Moonrise over our camping spot, that is our tent on the left.
The light through the clouds gave the sky a glow I’d not seen before
I was lucky enough to catch a shooting star
The mist over the mountains surrounding the site provided an eeire look one morning.

Misty mountain mist over the misty mountains in the mist on a misty morning
Kids messing about in the river

DS Cafe

DS Cafe in Huonville became our breakfast/lunch spot a few times. It had an eclectic collection of Mona Lisa interpretations.

DS Cafe Hounville
A Da Vinci of Mona Lisas
Some of my favourite variations
Picture in the boys toilet, no nonsense Aussie message. Love it.
The cafe is full of interesting collectables including this pair of benches
Why this set of bench seats were so interesting.

Willie Smith’s

Well, if you have ever read any of my blogs before you know Willie Smiths Cider House is a favourite venue. We even walked there one day and taxied back. Taxi was $24 for about 8kms and 5 minute drive, we didn’t do that again.

The eponymous Willle Smith
Willie Smith Apple Museum
On the other side of the apple wall The Ocelots were setting up for their gig. Two young Irish boys with good harmonies. They were pretty good.
And before we left Hounville we gave Mazzie a pampering session with new tyres and a big service

Eventually it was time to duck out of the quacking place called Huonville and quackly drive to Dodges Ferry where we would be for the next 2 weeks or so.

Bye Huonville duckies, see you again soon I hope

Dodges Ferry

You may remember we own a small plot of land in Dodges Ferry with a beach shack on it. It’s not a big place and as our Brisbane friends Kyl and Dave were meeting us and staying with us for a week we booked an Airbnb in Dodges Ferry.

This beach is right on our doorstep. This is why we love this place so much.

As I remind readers every blog we are working full time as we travel. As I also mention almost every blog we do try and take an hour out each day to go for a walk. In Dodges Ferry that walk is usually along this beautiful beach. Every day is different, I take my camera on eavery walk and get some unique views each time we go there. Here are a few beach scenes we captured.
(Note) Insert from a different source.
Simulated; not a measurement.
{"formula": "TaW6Mo", "space_group": "P4/mmm", "property": "relaxed structure and formation energy", "method": {"name": "r²SCAN", "program": "dft", "known_error": "On alloys and other crystals with few anions or none in our tests, it missed measured formation enthalpies by 0.05 eV per atom and volumes by 1.5% on average. Its competing phases and elements may have used any of our builds. Put on one zero, their energies agreed within 0.13 meV per atom in nine of ten, but about one magnetic run in fifty ended in another state."}, "notes": ["A learned potential took the relaxation's first steps, and DFT finished it. No distortion of lower symmetry was looked for, except any that an order of spins or orbitals brings, so the crystal may be unstable against one.", "The values with spin–orbit coupling rest on a further run, with no atom moved. All the others leave it out.", "The hull is built from a list of measured and predicted phases of these elements, in the same method. Most of those were relaxed by a learned potential and then loosely by DFT, which in a few left the potential's cell as it was.", "In our tests the cohesive energies of 22 transition metals missed by 0.4 eV per atom on average, and a compound carries its elements' errors in proportion.", "The states at the Fermi level are averaged over about 0.1 eV.", "A label such as W1 counts that element's sites, in the structure's order.", "The formation energy is relative to bcc Ta, bcc W and bcc Mo.", "Our list of phases has no other structure of this formula, so none was compared."], "values": {"formation_energy_eV_per_atom": -0.055, "energy_above_hull_meV_per_atom": 10, "cohesive_energy_eV_per_atom": 7.73, "band_gap_eV": 0.0, "states_at_fermi_level_per_eV_per_atom": 0.34, "unenhanced_sommerfeld_coefficient_mJ_per_K2_per_mol_of_atoms": 0.79, "density_g_per_cm3": 17.8, "volume_Å3_per_atom": 16.09, "magnetic_order": "none", "formation_energy_with_spin_orbit_eV_per_atom": -0.053, "band_gap_with_spin_orbit_eV": 0.0, "states_at_fermi_level_with_spin_orbit_per_eV_per_atom": 0.35, "dimensions_of_bonding": 3, "is_polar": false, "nearest_neighbours_Å": {"W–Mo": 2.74, "W–W": 2.74, "Ta–W": 2.76}, "neighbours": {"Ta": "14 W (8 at 2.76, 4 at 3.18 and 2 at 3.19 Å)", "W1": "8 W at 2.74 Å, 4 Mo at 3.18 Å and 2 Ta at 3.19 Å", "W2": "8 W at 2.76 Å, 4 Ta at 3.18 Å and 2 Mo at 3.19 Å", "W3": "10 W (4 at 2.74 to 2.76 and 6 at 3.15 to 3.22 Å), 2 Mo at 2.74 Å and 2 Ta at 2.76 Å", "Mo": "14 W (8 at 2.74, 4 at 3.18 and 2 at 3.19 Å)"}, "lowest_mixture_of_other_formulas": [{"formula": "TaW5", "space_group": "Cmmm", "share_of_atoms": 0.375, "formation_energy_eV_per_atom": -0.076, "structure_is_from": "Alexandria"}, {"formula": "W", "share_of_atoms": 0.344}, {"formula": "Ta2W3Mo4", "space_group": "P-3m1", "share_of_atoms": 0.281, "formation_energy_eV_per_atom": -0.131, "structure_is_from": "Alexandria"}], "energy_above_that_mixture_meV_per_atom": 10}, "structure": {"cell": {"a": 4.494, "c": 6.371}, "sites": [["Ta", "1a", 0, 0, 0], ["W", "1b", 0, 0, 0.5], ["W", "1c", 0.5, 0.5, 0], ["W", "4i", 0, 0.5, 0.2528], ["Mo", "1d", 0.5, 0.5, 0.5]], "relaxed_in": "r²SCAN", "before_relaxation": {"source": "a calculated one from the Open Quantum Materials Database", "space_group": "P4/mmm", "cell": {"a": 4.515, "c": 6.394}, "sites": [["Ta", "1a", 0, 0, 0], ["W", "1b", 0, 0, 0.5], ["W", "1c", 0.5, 0.5, 0], ["W", "4i", 0, 0.5, 0.2525], ["Mo", "1d", 0.5, 0.5, 0.5]]}}, "notes_on_the_results": {"notes": ["The relaxed crystal is itself among the listed phases, one from OQMD.", "No lower state came from starting with parallel spins."]}, "run_times": {"relaxation_and_ground_state": ["The learned potential PET-MAD, first guess at the structure, which DFT may not use (8 atoms): 14 s on 4 vCPUs (AMD EPYC).", "r²SCAN single point, 5 runs (8 atoms): from 6 s (256 k-points, light settings) to 12 s (640 k-points) on 4 vCPUs (AMD EPYC), summing to 46 s.", "r²SCAN relaxation (8 atoms, 256 k-points, 4 steps): 11 s on 4 vCPUs (AMD EPYC).", "r²SCAN relaxation (8 atoms, 640 k-points, 4 steps): 9 s on 16 vCPUs (AMD EPYC).", "r²SCAN single point with band energies (8 atoms, 360 k-points, bands at 186 k-points): 19 s on 4 vCPUs (AMD EPYC).", "r²SCAN single point with density of states (8 atoms, 245 k-points, 1,960-point k-mesh for the density of states): 13 s on 4 vCPUs (AMD EPYC).", "r²SCAN+SOC single point with density of states (8 atoms, 245 k-points, 1,960-point k-mesh for the density of states): 23 s on 16 vCPUs (AMD EPYC).", "Together these used 15 vCPU-minutes."]}}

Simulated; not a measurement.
{"formula": "Ba2Pd4Sn3", "space_group": "Cmce", "property": "relaxed structure and formation energy", "method": {"name": "r²SCAN", "program": "dft", "known_error": "On alloys and other crystals with few anions or none in our tests, it missed measured formation enthalpies by 0.05 eV per atom and volumes by 1.5% on average. Its competing phases and elements may have used any of our builds. Put on one zero, their energies agreed within 0.13 meV per atom in nine of ten, but about one magnetic run in fifty ended in another state."}, "notes": ["A learned potential took the relaxation's first steps, and DFT finished it. No distortion of lower symmetry was looked for, except any that an order of spins or orbitals brings, so the crystal may be unstable against one.", "The values with spin–orbit coupling rest on a further run, with no atom moved. All the others leave it out.", "The hull is built from a list of measured and predicted phases of these elements, in the same method. Most of those were relaxed by a learned potential and then loosely by DFT, which in a few left the potential's cell as it was.", "In our tests the cohesive energies of 22 transition metals missed by 0.4 eV per atom on average, and a compound carries its elements' errors in proportion.", "The states at the Fermi level are averaged over about 0.1 eV.", "A label such as Pd1 counts that element's sites, in the structure's order.", "The formation energy is relative to bcc Ba, fcc Pd (ferromagnetic in r²SCAN, unlike the real metal; the moments lower that metal by about 10 meV per Pd atom) and grey Sn.", "Our list of phases has no other structure of this formula, so none was compared.", "r²SCAN puts grey tin, the reference for Sn, about 0.1 eV per atom too far below white tin, the metal (against the real difference in Mehl et al., arXiv:2010.07168). So a metal's formation energy can be about 0.1 eV too high for each Sn atom, as our fit to measured intermetallics also finds, with a wide scatter. That changes its energy above the hull only where elemental Sn is a competing phase."], "structure": {"cell": {"a": 6.581, "b": 16.892, "c": 7.559}, "sites": [["Ba", "8f", 0, 0.1012, 0.42], ["Pd", "8e", 0.25, 0.4268, 0.25], ["Pd", "8f", 0, 0.1729, 0.0067], ["Sn", "4a", 0, 0, 0], ["Sn", "8e", 0.25, 0.264, 0.25]], "relaxed_in": "r²SCAN", "before_relaxation": {"source": "a calculated one from the Alexandria database", "space_group": "Cmce", "cell": {"a": 6.593, "b": 17.011, "c": 7.684}, "sites": [["Ba", "8f", 0, 0.102, 0.4155], ["Pd", "8e", 0.25, 0.4279, 0.25], ["Pd", "8f", 0, 0.1721, 0.0072], ["Sn", "4a", 0, 0, 0], ["Sn", "8e", 0.25, 0.265, 0.25]]}}, "values": {"formation_energy_eV_per_atom": -0.667, "energy_above_hull_meV_per_atom": 87, "cohesive_energy_eV_per_atom": 4.03, "band_gap_eV": 0.0, "states_at_fermi_level_per_eV_per_atom": 0.55, "unenhanced_sommerfeld_coefficient_mJ_per_K2_per_mol_of_atoms": 1.3, "density_g_per_cm3": 8.35, "volume_Å3_per_atom": 23.34, "magnetic_order": "none", "formation_energy_with_spin_orbit_eV_per_atom": -0.663, "band_gap_with_spin_orbit_eV": 0.0, "states_at_fermi_level_with_spin_orbit_per_eV_per_atom": 0.55, "dimensions_of_bonding": 3, "is_polar": false, "nearest_neighbours_Å": {"Pd–Sn": 2.75, "Ba–Pd": 3.03}, "neighbours": {"Ba": "7 Pd at 3.03 to 3.61 Å, 7 Sn (2 at 3.45, 1 at 3.61 and 4 at 3.76 Å) and 1 Ba at 3.63 Å", "Pd1": "3 Sn (1 at 2.75 and 2 at 2.79 Å), 4 Ba (2 at 3.03 and 2 at 3.61 Å) and 4 Pd (2 at 3.05 and 2 at 3.29 Å)", "Pd2": "5 Sn (2 at 2.76, 2 at 2.91 and 1 at 2.92 Å), 2 Pd at 3.05 Å and 3 Ba (1 at 3.35 and 2 at 3.55 Å)", "Sn1": "6 Pd (4 at 2.79 and 2 at 2.92 Å) and 6 Ba (2 at 3.61 and 4 at 3.76 Å) [icosahedron]", "Sn2": "5 Pd (1 at 2.75, 2 at 2.76 and 2 at 2.91 Å), 2 Sn at 3.29 Å and 4 Ba (2 at 3.45 and 2 at 3.76 Å)"}, "lowest_mixture_of_other_formulas": [{"formula": "BaPd2Sn2", "space_group": "P2_1/m", "share_of_atoms": 0.556, "formation_energy_eV_per_atom": -0.752, "structure_is_from": "OQMD"}, {"formula": "BaPd2Sn", "space_group": "Pmmn", "share_of_atoms": 0.444, "formation_energy_eV_per_atom": -0.755, "structure_is_from": "Alexandria"}], "energy_above_that_mixture_meV_per_atom": 87}, "notes_on_the_results": {"notes": ["No lower state came from starting with parallel or opposed spins."]}, "run_times": {"relaxation_and_ground_state": ["The learned potential PET-MAD, first guess at the structure, which DFT may not use (18 atoms): 16 s on 4 vCPUs (AMD EPYC).", "r²SCAN single point, 2 runs (18 atoms): 31 s (96 k-points, light settings) and 37 s (24 k-points, spin-polarised) on 4 vCPUs (Intel Xeon).", "r²SCAN single point, 9 runs (18 atoms): from 17 s to 41 s (both of those: 96 k-points, spin-polarised, light settings) on 16 vCPUs, summing to 3.8 min.", "r²SCAN relaxation (18 atoms, 96 k-points, 5 steps): 26 s on 16 vCPUs (Intel Xeon).", "r²SCAN single point with band energies (18 atoms, 120 k-points, bands at 110 k-points): 47 s on 16 vCPUs (Intel Xeon).", "r²SCAN single point with density of states (18 atoms, 48 k-points, 384-point k-mesh for the density of states): 30 s on 16 vCPUs (Intel Xeon).", "r²SCAN+SOC single point with density of states (18 atoms, 48 k-points, 384-point k-mesh for the density of states): 40 s on 16 vCPUs (AMD EPYC).", "Together these used 1.7 vCPU-hours."]}}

What’s this, a shell on a beach, who’d have thought. It is a nice shell though.
Wonder if there is anything in it?
Oh wow! Looks like there might be.
Is this a Hermit Crab? Best roll him over again and leave him alone.
Sometimes Maddy and Steve and their dog Brownlow joined us for our walks. Brownlow was not keen to leave the beach this day.

One night the weather was so mild and warm we all went for a walk at twilight. I am so glad I brought the camera. The beach was just beautiful.

Golden purple twilight
Local expert Steve pointing out to new boy Evan where he could find the good surf breaks.
Wait for me!!
One day the beach has 10 or so of these guys washed up. We assumed they were discarded from a fishing boat. They seem to be Slender Spined Porcupinefish. Formidable spikes.
Depending on the tide and time of day these little Soldier Crabs are out in abundance.
Digging their tunnels and doing some general scurrying duties

Kyl and Dave arrived and we took some time at the weekend to show them the local sights. First stop the Dunalley Fish Market for the (not some of the) best fish and chips ever.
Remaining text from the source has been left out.